The increased yield of cocoyam in this study was due to improved physical and chemical characteristics of the soil as a result of biochar application. The improved soil physical properties favours reduced bulk density and increased porosity which would have enhanced better root penetration for nutrient absorption and also enhanced better tuberization of cocoyam cormels. Adekiya et al. [20] reported that cocoyam cormels are sensitive to high bulk density. Also, the enhanced availability of nutrient supply due to biochar in addition to soil physical properties also aided the yield of cocoyam. The increase in cations in biochar-amended plots brings an improvement in soil fertility and its nutrient retention [69] especially K that is important for tuber formation of cocoyam [19]. Adekiya et al. [4] reported that biochar alone because of its inert nature did not increase the yield of a short season crop like radish (Raphanus sativus L.) significantly in the first year of application; however, for cocoyam in this current study it did. This was due to the long period of growth of cocoyam (9 months) by which the biochar applied would have fully been oxidized and beneficial to the cocoyam. Singh et al. [70] reported that biochar develops reactive surfaces with time after exposure to water and oxygen in the soil. Major et al. [71] reported that the beneficial effect of applying biochar to soil improves with time. These improved soil chemical properties in the second year explain the yield differences of cocoyam between 2017 and 2018. The increase in cocoyam yield in this study agreed with Jeffery et al [73] that application of biochar may especially benefit crop production in low-nutrient, acidic soils in the tropics.
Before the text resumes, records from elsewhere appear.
Simulation summary

Zn2Au4Ba (I4/mmm, #139); r²SCAN; ε_2 at 3 eV excluding the intraband (Drude) term: 8.4; ε_2 at 5 eV excluding the intraband (Drude) term: 4.7
AlGa9Mg2 (P4/mmm, #123); r²SCAN; ε_2 at 3 eV excluding the intraband (Drude) term: 6.4; ε_2 at 5 eV excluding the intraband (Drude) term: 1.5
CrZnMg6O8 (P4/mmm, #123); r2SCAN+U; ε_2 at 0.5 eV excluding the intraband (Drude) term: 4.0; ε_2 at 0.75 eV excluding the intraband (Drude) term: 2.4; ε_2 at 1 eV excluding the intraband (Drude) term: 1.2; ε_2 at 1.25 eV excluding the intraband (Drude) term: 0.52; ε_2 at 1.5 eV excluding the intraband (Drude) term: 0.15; ε_2 at 2 eV excluding the intraband (Drude) term: 0.21
SnRhRuMn (F-43m, #216); r²SCAN; ε_2 at 0.5 eV excluding the intraband (Drude) term: 23; ε_2 at 0.75 eV excluding the intraband (Drude) term: 23; ε_2 at 1 eV excluding the intraband (Drude) term: 24; ε_2 at 1.25 eV excluding the intraband (Drude) term: 19; ε_2 at 1.5 eV excluding the intraband (Drude) term: 18; ε_2 at 2 eV excluding the intraband (Drude) term: 18
Al28Ti (I-43m, #217); r²SCAN; ε_2 at 3 eV excluding the intraband (Drude) term: 9.5; ε_2 at 5 eV excluding the intraband (Drude) term: 2.0
Cu2Pt5Pd2 (C2/m, #12); r²SCAN; ε_2 at 3 eV excluding the intraband (Drude) term: 11; ε_2 at 5 eV excluding the intraband (Drude) term: 4.7
Sn3Pd4Sr2Ge (P-4m2, #115); r²SCAN; ε_2 at 0.5 eV excluding the intraband (Drude) term: 46; ε_2 at 0.75 eV excluding the intraband (Drude) term: 69; ε_2 at 1 eV excluding the intraband (Drude) term: 41; ε_2 at 1.25 eV excluding the intraband (Drude) term: 25; ε_2 at 1.5 eV excluding the intraband (Drude) term: 16; ε_2 at 2 eV excluding the intraband (Drude) term: 7.8
Nb2V3Mo6 (C2/m); r²SCAN; ε_2 at 3 eV excluding the intraband (Drude) term: 22; ε_2 at 5 eV excluding the intraband (Drude) term: 17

This is in agreement with the result of Kätterer et al. [39] in Kenya where application of biochar had led to increases in the yields of maize and soya bean. Also, the result is in agreement with that of Njoku et al. [66] where application of sawdust and rice husk biochars at their highest rate of 10 t ha−1 produced the highest seed weight of sesame (Sesamum indicum L.) in Lafia, Nasarawa State, Nigeria. Reichenauer et al. [73] observed that the application of biochar, even at a very low dosage, would impact crop yield positively. Other crops such as maize [74], soybean [75], and upland rice [14] have been reported to increase in yield with application of biochar.

5. Conclusion

Field experimental results showed that biochar made from hardwood at a temperature of 500°C for 12 hours can be used to improve the yield of cocoyam and soil physical (bulk density, porosity, moisture content, mean weight diameter (MWD) of soil aggregates, dispersion ratio, and infiltration rate) and chemical (SOM, N, P, K, Ca, Mg, and CEC) properties and erosion resistance. These results suggest that the addition of wood biochar effectively improved poor soil characteristics in severely degraded sandy loam Alfisol and also reduced soil losses. The increased yield of cocoyam was due to improved soil physical and chemical properties. Therefore, biochar could be used to reduce rapid soil loss, improve soil quality, and increase cocoyam yield in tropical regions.

Data Availability

All data used to support the findings of this study are included within the article.

Conflicts of Interest

The authors declare that there are no conflicts of interest.